Production instance: https://registry.fedoraproject.org CDN instance: https://cdn.registry.fedoraproject.org
Contact information
- Owner
-
Fedora Infrastructure Team
- Contact
-
#fedora-admin
- Persons
-
bowlofeggs cverna puiterwijk
- Location
-
Phoenix
- Servers
-
oci-candidate-registry01.phx2.fedoraproject.org oci-candidate-registry01.stg.phx2.fedoraproject.org oci-registry01.phx2.fedoraproject.org oci-registry01.stg.phx2.fedoraproject.org oci-registry02.phx2.fedoraproject.org
- Purpose
-
Serve Fedora’s container images
Configuring all nodes
Run this command from the ansible checkout to configure all nodes in production:
$ sudo rbac-playbook groups/oci-registry.yml
Upgrades
Fedora infrastructure uses the registry packaged and distributed with
Fedora. Thus, there is no special upgrade procedure - a simple
dnf update
will do.
System architecture
The container registry is hosted in a fairly simple design. There are two hosts that run Docker Distribution to serve the registry API, and these hosts are behind a load balancer. These hosts will respond to all requests except for requests for blobs. Requests for blobs will receive a 302 redirect to https://cdn.registry.fedoraproject.org, which is a caching proxy hosted by CDN 77. The primary goal of serving the registry API ourselves is so that we can serve the container manifests over TLS so that users can be assured they are receiving the correct image blobs when they retrieve them. We do not rely on signatures since we do not have a Notary instance.

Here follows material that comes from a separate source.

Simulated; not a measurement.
{"formula": "NiTa2O6", "space_group": "P4_2/mnm", "property": "the band gap in LAK, TASK, mTASK or HLE17, semilocal stand-ins for a hybrid", "method": {"name": "a meta-GGA made for gaps, starting from the crystal as relaxed in r²SCAN+U (U = 2.4 eV on Ni)", "program": "VASP 6.6.1", "settings": {"functional": "mTASK"}, "run_in": "mTASK", "in_general": "Each meta-GGA is self-consistent on the ground state's structure and magnetic order, without spin–orbit coupling. Against measured gaps, our mean signed errors for s–p semiconductors and for insulators over 4.5 eV were: TASK +0.1 and −0.5 eV, mTASK +0.4 and +0.5, LAK −0.2 and −2.4, HLE17 −0.3 and −1.7, and r²SCAN −0.6 and −2.5. All were low for oxides with empty d shells, and TASK averaged −0.7 in oxides and fluorides. VASP gives the levels, and our own scripts find the band edges. Any check in GPAW calls Libxc through a wrapper of our own for LAK and HLE17, and makes some of its PAW files afresh."}, "values": {"band_gap_in_mTASK_in_eV": 3.27, "excess_of_the_least_direct_gap_over_the_band_gap_in_mTASK_in_eV": 0}, "structure": {"cell": {"a": 4.73, "c": 9.114}, "sites": [["Ni", "2a", 0, 0, 0], ["Ta", "4e", 0, 0, 0.3314], ["O", "4f", 0.31, 0.31, 0], ["O", "8j", 0.2971, 0.2971, 0.3255]], "relaxed_in": "r²SCAN+U (U = 2.4 eV on Ni)", "starting_structure": "a measured one from the Crystallography Open Database"}, "notes_on_the_results": {"notes": ["Band gap in mTASK, by VASP, on the structure and in the magnetic order that r²SCAN+U gave: 3.27 eV, direct. That is in the zone of the magnetic cell, which is twice as large as the crystal's primitive cell and folds its bands.", "Band gap in r²SCAN+U itself, by our DFT code in the ground state: 3.37 eV, indirect.", "Moments within atomic spheres in mTASK: Ni 1.74 μB (r²SCAN+U has 1.71)."]}, "run_times": {"this_calculation": ["VASP, mTASK ground state and band-edge search, including its r²SCAN start (36 atoms, 24 k-points, spin-polarised): 72 min on 16 vCPUs (Intel Xeon)."]}}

The two registry instances are configured not to cache their data, and use NFS to replicate their shared storage. This way, changes to one registry should appear in the other quickly.
Troubleshooting
Logs
You can monitor the registry via the systemd journal:
sudo journalctl -f -u docker-distribution
Running out of disk space
We have a niagos check that monitors the available disk space on /srv/registry. An ansible playbook is available to reclaim some disk space if needed:
sudo rbac-playbook manual/oci-registry-prune.yml
This will delete all the images that are older than 30 days on the candidate registries (prod and stg) and then run the garbage collection on the registries server.